Enhanced Robust Motion Control based on Unknown System Dynamics Estimator for Robot Manipulators
Xinyu Jia, Jun Yang, Kaixin Lu, Yongping Pan, Haoyong Yu
TL;DR
This work tackles precise manipulation of high-DoF robot manipulators under unknown disturbances by introducing an Unknown System Dynamics Estimator (USDE) that does not require joint acceleration measurements or the inverse inertia matrix. Building on USDE, two robust controllers are proposed: USDE-AG with adaptive feedback gains and USDE-ST with a super-twisting sliding mode design; both aim to accelerate error convergence and enhance disturbance rejection.
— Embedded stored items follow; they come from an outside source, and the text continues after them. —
We ran DFT-r2SCAN on a neutral missing Pt atom in LuPt5Si in P4/mmm (Pt-rich) and found that its formation energy is 1.3 eV.
We ran DFT-r2SCAN on a neutral Ni vacancy in W3Ni4Pt2 in C2/m (Ni-rich) and found that its formation energy is 2.0 eV.
We ran DFT-r2SCAN on a neutral K vacancy in CsKSi2 in P23 (K-rich) and found that its formation energy is 1.3 eV.
When a neutral O vacancy in BiCo3C9O9 in P63mc (O-rich) is calculated with r²SCAN+rVV10, the formation energy is 4.6 eV.
When a neutral missing N atom in TmHfN2 in P6_3/mmc (N-rich) is calculated with DFT-r2SCAN, the formation energy is 4.0 eV.
When a neutral missing N atom in cubic antiperovskite Ni3ZnN (N-rich) is calculated with DFT-r2SCAN, the formation energy is 0.5 eV.
We ran DFT-r2SCAN on a neutral missing Cu atom in Na2BaCuGaSi3 in Pmn2_1 (Cu-rich) and found that its formation energy is 0.8 eV.
When a neutral missing Se atom in Sc2Se3 in R-3c (Se-rich) is calculated with r²SCAN+rVV10, the formation energy is 4.4 eV.
We ran DFT-r2SCAN on a neutral missing O atom in Cu2W4O11Te2 in Ccce (O-rich) and found that its formation energy is 4.3 eV.
We ran DFT-r2SCAN on a neutral missing Si atom in K2BeSiH6 in P3m1 (Si-rich) and found that its formation energy is 1.3 eV.
When a neutral missing Pt atom in Ni3Pt2 in P-1 (Pt-rich) is calculated with DFT-r2SCAN, the formation energy is 1.4 eV.
We ran DFT-r2SCAN on a neutral missing C atom in Nb10C7 in C2/m (C-rich) and found that its formation energy is 1.5 eV.
We ran r²SCAN+rVV10 on a neutral Ag vacancy in Ag3NbTe4 in P-43m (Ag-rich) and found that its formation energy is 0.8 eV.
We ran DFT-r2SCAN on a neutral N vacancy in Gd3Ni2B2N3 in I4/mmm (N-rich) and found that its formation energy is 3.5 eV.
When a neutral missing Bi atom in SrPb2Bi in Cmcm (Bi-rich) is calculated with r²SCAN+rVV10, the formation energy is 0.7 eV.
We ran DFT-r2SCAN on a neutral missing Cu atom in CaY3CuAu3GaSi3 in P6_3/mmc (Cu-rich) and found that its formation energy is 1.8 eV.
When a neutral missing Te atom in BaInAsTe in P2_1/c (Te-rich) is calculated with r²SCAN+rVV10, the formation energy is 1.6 eV.
We ran r²SCAN+rVV10 on a neutral missing Te atom in NaBiTeS in P2_1/m (Te-rich) and found that its formation energy is 1.8 eV.
We ran DFT-r2SCAN on a neutral missing O atom in RbTh2(AsO4)3 in C2/c (O-rich) and found that its formation energy is 2.4 eV.
When a neutral missing O atom in AgPaO3 in R-3c (O-rich) is calculated with DFT-r2SCAN, the formation energy is 4.5 eV.
We ran DFT-r2SCAN on a neutral missing O atom in RbBa3Ir6O19 in P2_1 (O-rich) and found that its formation energy is 0.3 eV.
We ran r²SCAN+rVV10 on a neutral missing Te atom in Bi2Mg10Te7 in Imm2 (Te-rich) and found that its formation energy is 3.9 eV.
When a neutral missing Cu atom in PdCuAl2 in Fm-3m (Cu-rich) is calculated with DFT-r2SCAN, the formation energy is 0.2 eV.
We ran DFT-r2SCAN on a neutral O vacancy in Pb3Ru3O10 in P23 (O-rich) and found that its formation energy is 1.6 eV.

The authors provide theoretical stability analyses, showing exponential convergence for USDE-AG and USDE-FG, and finite-time convergence for USDE-ST, and validate the approaches on a 7-DoF Franka Panda, demonstrating superior tracking, robustness to unknown payloads, and controllable chattering. The methods enable effective deployment of advanced disturbance-aware control on high-dimensional robots, with potential impact on precision manipulation in uncertain environments.
Abstract
To achieve high-accuracy manipulation in the presence of unknown disturbances, we propose two novel efficient and robust motion control schemes for high-dimensional robot manipulators. Both controllers incorporate an unknown system dynamics estimator (USDE) to estimate disturbances without requiring acceleration signals and the inverse of inertia matrix. Then, based on the USDE framework, an adaptive-gain controller and a super-twisting sliding mode controller are designed to speed up the convergence of tracking errors and strengthen anti-perturbation ability. The former aims to enhance feedback portions through error-driven control gains, while the latter exploits finite-time convergence of discontinuous switching terms. We analyze the boundedness of control signals and the stability of the closed-loop system in theory, and conduct real hardware experiments on a robot manipulator with seven degrees of freedom (DoF). Experimental results verify the effectiveness and improved performance of the proposed controllers, and also show the feasibility of implementation on high-dimensional robots.